An incisive, unorthodox investigation of Scripture.
Valset’s thorough reading of the New Testament is worthy of any academic standard. In his sprawling commentary, he explores a wide variety of scriptural passages with great acuity. The book opens with an abridged world history leading up to the New Testament, including Greek and other historical references. The conclusions Valset reaches, however, are not expected ones. Indeed, he sets out to question, if not disprove, many of Christianity’s most basic assumptions regarding the New Testament. Some of his findings may seem mundane, such as arguing that there is no scriptural substantiation that Jesus’ feet were nailed during the Crucifixion. But he goes on to tackle far heavier subjects.
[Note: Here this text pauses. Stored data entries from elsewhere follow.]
formula & system & theory & remark & base-10 logarithm of the uptake rate on Mo(110) relative to Si3N4 at 250 °C & base-10 logarithm of the uptake rate on Mo(110) relative to Si3N4 at 400 °C & base-10 logarithm of the uptake rate on Mo(110) relative to Si3N4 at 550 °C \\
\hline
bare Mo(110) versus amorphous Si3N4 with 4.3 NH2 and 4.3 NH per nm² & initial uptake of MoCl5 after the inhibitor benzaldehyde (100 Pa; a layer with a one-molecule gap in each cell wherever it stays), precursor at 10 Pa & transition-state theory on r2SCAN+rVV10 (no better than guessing on published processes) & this method missed its lab check on sticking probabilities; first steps on ideal surfaces, not a film's selectivity; one patch of a glass that a learned potential made; the slab has a lower form; this approach missed its lab check on selectivity; uptake on Mo(110) may be too high; uptake on Si3N4 may be too high & 0.0 & 0.1 & 0.5 \\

DFT results

r²SCAN+U run on rhombohedral B2BaMnO6 in R-3, at 300 K finished: κ_lat = 6.7 W m⁻¹ K⁻¹, lattice thermal conductivity without isotope scattering = 6.7 W m⁻¹ K⁻¹, lattice thermal conductivity κ_L for 100 nm grains = 4.4 W m⁻¹ K⁻¹, lattice thermal diffusivity α_L = 3.0 mm²/s, isochoric heat capacity per unit volume = 2.23 MJ/(m³ K), mode-heat-capacity-weighted average anharmonic linewidth as a percentage of frequency = 1.6
r²SCAN+rVV10 run on orthorhombic In2S2Se2Sr in Cccm, at 300 K finished: a-axis lattice thermal conductivity = 3.4 W m⁻¹ K⁻¹, κ_L along b = 1.8 W m⁻¹ K⁻¹, κ_ph ∥ c = 1.8 W m⁻¹ K⁻¹
r2SCAN meta-GGA run on alpha-Sm2S3 in Pnma, at 600 K finished: a-axis lattice thermal conductivity = 1.2 W m⁻¹ K⁻¹, κ_L along b = 1.9 W m⁻¹ K⁻¹, κ_ph ∥ c = 1.0 W m⁻¹ K⁻¹
r²SCAN+rVV10 run on ZrSiTe4 in Cmc21, at 300 K finished: a-axis lattice thermal conductivity = 8.7 W m⁻¹ K⁻¹, κ_L along b = 1.2 W m⁻¹ K⁻¹, κ_ph ∥ c = 3.0 W m⁻¹ K⁻¹
r²SCAN+U run on orthorhombic Cl4CrLi in Imma, at 300 K finished: a-axis lattice thermal conductivity = 5.2 W m⁻¹ K⁻¹, κ_L along b = 1.3 W m⁻¹ K⁻¹, κ_ph ∥ c = 1.3 W m⁻¹ K⁻¹
r2SCAN meta-GGA run on chalcopyrite zinc germanium nitride, at 300 K finished: a-axis lattice thermal conductivity = 62 W m⁻¹ K⁻¹, κ_L along b = 62 W m⁻¹ K⁻¹, κ_ph ∥ c = 69 W m⁻¹ K⁻¹
r²SCAN+U run on rhombohedral O3TiV in R-3, at 300 K finished: a-axis lattice thermal conductivity = 15 W m⁻¹ K⁻¹, κ_L along b = 15 W m⁻¹ K⁻¹, κ_ph ∥ c = 17 W m⁻¹ K⁻¹
r2SCAN meta-GGA run on monoclinic Cl2O7Pr2Ta2 in C2/m, at 300 K finished: κ_lat = 6.5 W m⁻¹ K⁻¹, lattice thermal conductivity without isotope scattering = 6.5 W m⁻¹ K⁻¹, lattice thermal conductivity κ_L for 100 nm grains = 4.6 W m⁻¹ K⁻¹, lattice thermal diffusivity α_L = 2.9 mm²/s, isochoric heat capacity per unit volume = 2.25 MJ/(m³ K), mode-heat-capacity-weighted average anharmonic linewidth as a percentage of frequency = 1.7
r²SCAN+U run on orthorhombic chromium(II) orthosilicate in Fddd, at 300 K finished: a-axis lattice thermal conductivity = 15 W m⁻¹ K⁻¹, κ_L along b = 6.7 W m⁻¹ K⁻¹, κ_ph ∥ c = 21 W m⁻¹ K⁻¹
r²SCAN+rVV10 run on rhombohedral Cr3GaTe8Zn2 in R-3m, at 300 K finished: a-axis lattice thermal conductivity = 5.6 W m⁻¹ K⁻¹, κ_L along b = 5.6 W m⁻¹ K⁻¹, κ_ph ∥ c = 4.9 W m⁻¹ K⁻¹
r2SCAN meta-GGA run on Lu2GeO5 in C2/c, at 600 K finished: κ_lat = 1.6 W m⁻¹ K⁻¹, lattice thermal conductivity without isotope scattering = 1.6 W m⁻¹ K⁻¹, lattice thermal conductivity κ_L for 100 nm grains = 1.4 W m⁻¹ K⁻¹, lattice thermal diffusivity α_L = 0.55 mm²/s, isochoric heat capacity per unit volume = 2.83 MJ/(m³ K), mode-heat-capacity-weighted average anharmonic linewidth as a percentage of frequency = 5.1
r2SCAN meta-GGA run on tetragonal O4PtSn in I41md, at 300 K finished: κ_lat = 19 W m⁻¹ K⁻¹, lattice thermal conductivity without isotope scattering = 20 W m⁻¹ K⁻¹, lattice thermal conductivity κ_L for 100 nm grains = 12 W m⁻¹ K⁻¹, lattice thermal diffusivity α_L = 7.4 mm²/s, isochoric heat capacity per unit volume = 2.61 MJ/(m³ K), mode-heat-capacity-weighted average anharmonic linewidth as a percentage of frequency = 0.84
r2SCAN meta-GGA run on tetragonal FePdSb2Zr2 in I-42d, at 300 K finished: a-axis lattice thermal conductivity = 10 W m⁻¹ K⁻¹, κ_L along b = 10 W m⁻¹ K⁻¹, κ_ph ∥ c = 9.8 W m⁻¹ K⁻¹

For instance, Valset takes issue with the divine attributes assigned to the Holy Spirit, pointing out that the Spirit was not a favorite topic of the early Gospel authors and that it was Paul who made the Spirit an important point of theology. Again and again, Valset alludes to inconsistencies in accounts by the writers of the New Testament, at one point shouting in exasperation: “How disheartening it is to encounter clashing versions of the inerrant word of God at every turn! Did any of the authors of the Christian canonical books ever care to write only what he knew was absolutely the truth?” In the end, Valset concludes that Jesus was merely a man, misled by his religious zeal into tempting fate. “In his last minutes of lucidity,” Valset writes, “Jesus must have been painfully aware that his entire life had been wasted pursuing a hopeless dream.” The author comes to the same conclusions as many other secular scholars over the past two centuries, though he does so in a manner more focused on literary criticism than most. To a Christian audience, Valset’s pharisaical work may raise eyebrows, while his unwavering attack upon language leaves no room within the text for literary license or even personality.
A confident, sure-footed reading of the New Testament that challenges believers.